*DIRECTIONS FOR THIS TASK:* Give the number of lines in the data below where the string "averaged" occurs, and nothing else.

(Collected data entries)
Simulation summary

Compound	Symmetry	Case	Method	Remark	Result	experiment
MgZr3N	Pm-3m	neutral Mg vacancy, 35-atom cell	BEEF-vdW	-	DOS near E_F (about ±0.4 eV) 0.646 states/eV per atom	-
Cr3Fe	R-3m	(0001) surface, 4.0 Å film	r²SCAN	doubtful	vacuum work function 3.49 eV	-
AuCuNi₈	C2/m, No. 12	-	HSE06	doubtful: the cell isn't fully relaxed	DOS near E_F (about ±0.4 eV) 0.326 states/eV per atom; spin polarisation near the Fermi level -32.06 %; maximum local spin moment 0.988 μB; ΔH_mix relative to Ni₄Cu (Immm) and Ni₄Au (Immm) 13.83 meV per atom	-
Y6CSe3S2	C2/m	-	BEEF-vdW	doubtful: it includes the strain energy of another functional's geometry	enthalpy of formation -1.73 eV per atom	-
BaCuBi	P-6m2	Ag substituting for Cu, 1 in 8	r²SCAN	-	substitution energy E_sub -0.25 eV	-
S₃SnSr	Cmcm, No. 63	-	CAM-B3LYP	-	computed width of the largest electronic gap close to E_F 3.704 eV; computed HOMO-LUMO energy gap ΔE_HL 3.704 eV	-
Hf₂O₈TiW	C2, No. 5	neutral Hf vacancy (V_Hf), 36-atom cell	r2SCAN+D3(BJ)	doubtful: the average over energy may be far from the value at the Fermi level itself, and can even change the other way	DOS near E_F (about ±0.4 eV) 0.180 states/eV per atom	-
Lu₂MnSe₄	I4₁/amd, No. 141	-	PBEsol	-	cell length a 7.964 Å; c 11.25 Å	-
CeLi₂N₂	P3̄m1, No. 164	S-for-N substitution (S_N), 1 in 12	PBEsol	-	computed width of the largest electronic gap close to E_F 1.287 eV; computed HOMO-LUMO energy gap ΔE_HL 0.000 eV	-
NaBa4B3N6	Im-3m	-	r2SCAN+D4	-	computed width of the largest electronic gap close to E_F 2.602 eV; computed HOMO-LUMO energy gap ΔE_HL 2.602 eV	-
AlIn₆P₅Sb₂	R3m, No. 160	-	PBE0-1/3	-	computed width of the largest electronic gap close to E_F 1.360 eV; computed HOMO-LUMO energy gap ΔE_HL 1.360 eV	-
FeLuNO	P4/mmm, No. 123	-	PBEsol+SOC	-	DOS near E_F (about ±0.2 eV) 0.674 states/eV per atom; maximum local spin moment 3.347 μB; magnitude of the largest atomic orbital magnetic moment 0.088 μB	-
Ag₂HPS₄	P1, No. 1	-	r²SCAN	-	enthalpy of formation -0.25 eV per atom	-
CGe₅Si₂	Cmm2, No. 35	neutral C vacancy (V_C), 32-atom cell	LDA	doubtful: a label or description may not fit the structure that was computed	DOS near E_F (about ±0.4 eV) 0.206 states/eV per atom	-
Rb4SiO4	P-1	-	PBEsol	-	harmonic average of the effective mass of holes over crystal directions 4.293 m0	-
Sc4Ni2ZnGa	R-3m	-	r²SCAN	-	cell length a 4.587 Å; c 22.50 Å	-
tetragonal FeSi₂	-	(0 0 1) slab, 5.1 Å film	r²SCAN	-	vacuum work function 5.29 eV	FeSi2 (Cmce): work function = 4.7 eV (film, ultraviolet photoelectron spectroscopy)
W2RuNi	I4/mmm	(100) surface, 3.8 Å film	MS1	doubtful: it includes the strain energy of another functional's geometry	surface energy per unit area 3.21 J/m^2	-
B2 NiAl	Pm-3m	Ti substituting for Ni, 1 in 16	PBEsol	-	DOS near E_F (about ±0.4 eV) 0.550 states/eV per atom; spin polarisation near the Fermi level -1.61 %; total magnetization of the cell 1.3 μB; maximum local spin moment 0.604 μB	-
MoTi	Pmmn, No. 59	(1 0 0) slab, 6.6 Å film	r²SCAN	-	DOS near E_F (about ±0.2 eV) 1.362 states/eV per atom	-
LiMnAs	P4/nmm	neutral As-on-Mn antisite, 24-atom cell	LDA	-	DOS near E_F (about ±0.4 eV) 0.338 states/eV per atom; spin polarisation near the Fermi level -25.05 %; total magnetization of the cell 4.167 μB; maximum local spin moment 3.341 μB	-
Ca₂Pd₃PtSi₄	P4̄m2, No. 115	neutral Ca-on-Pd antisite defect (Ca_Pd) (4-fold site), 40-atom cell, from the pure elements	PBEsol	-	E_form 1.83 eV	-
Ta₂W₅	R3̄m, No. 166	(0001) slab, 19.3 Å film	rMS-RPBEl	-	vacuum work function 4.05 eV	-
Fe2Co2Ni	I4mm	(110) surface, 6.9 Å film	r²SCAN	-	surface energy per unit area 2.42 J/m^2	-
Simulation summary

Formula, Symmetry, Case, measured, Functional, Remark, Result
potarite (PdHg), P4/mmm, "point defect Ga_Hg, 1-in-16 replacement", -, DFT-PBEsol, -, unit-cell edge length a 3.016 Å; cell parameter along the c axis 3.723 Å; average nearest-neighbor distance at the 12-coordinate dopant site 2.825 Å; volumetric strain based on volume per atom -0.837 %
β-Ga₂O₃ (100) surface, C2/m, 12.1 Å thick layer, "bulk Ga2O3 (β, C2/m): smallest direct gap = 4.9 eV (ARPES)", PBE0@PBE, -, theoretical lowest direct bandgap 4.436 eV
Al₅AsSbP₃, Pm, -, -, mBJ, -, hole effective mass (harmonic mean over directions) 0.411 m0
CdMnBr₂Cl₂, -, nanosheet, -, DFT-PBEsol, doubtful, hole effective mass (harmonic mean over directions) 1.865 m0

Computed values

1. L11 PtCu [R-3m]: PET-OMat-S (machine-learned potential) volume per atom 14 Å3/atom
2. PdV [Pm-3m]: HSE06 volume per atom 15 Å3/atom
3. Ni5Au [#65]: r2SCAN (remark: doubtful) volume per atom 12 Å3/atom
4. TiMnTe4 [P-3m1], at 1.5 GPa: rVV10 volume per atom 26 Å3/atom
First-principles data

Formula, Symmetry, Method, Result
MgAuIn, F-43m, r2SCAN meta-GGA, ρ_calc 8.323 g cm⁻³; nearest-neighbor distance averaged over all atoms 2.792 Å; lattice constant a 6.449 Å; avg. NN distance at the Au site (8 neighbors) 2.792 Å
ZrSi2C3, Pmm2, DFT (PBEsol), polycrystalline shear modulus in the Voigt-Reuss-Hill approximation 60.32 GPa; Hill-averaged Young's modulus 163.1 GPa; polycrystalline Poisson's ratio ν (Hill average) 0.352; longitudinal wave velocity of the polycrystalline aggregate 7.943 km/s; polycrystalline transverse sound velocity 3.797 km/s; θD from the mean sound velocity 553.2 K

*OUTPUT OF THE EXERCISE:* 2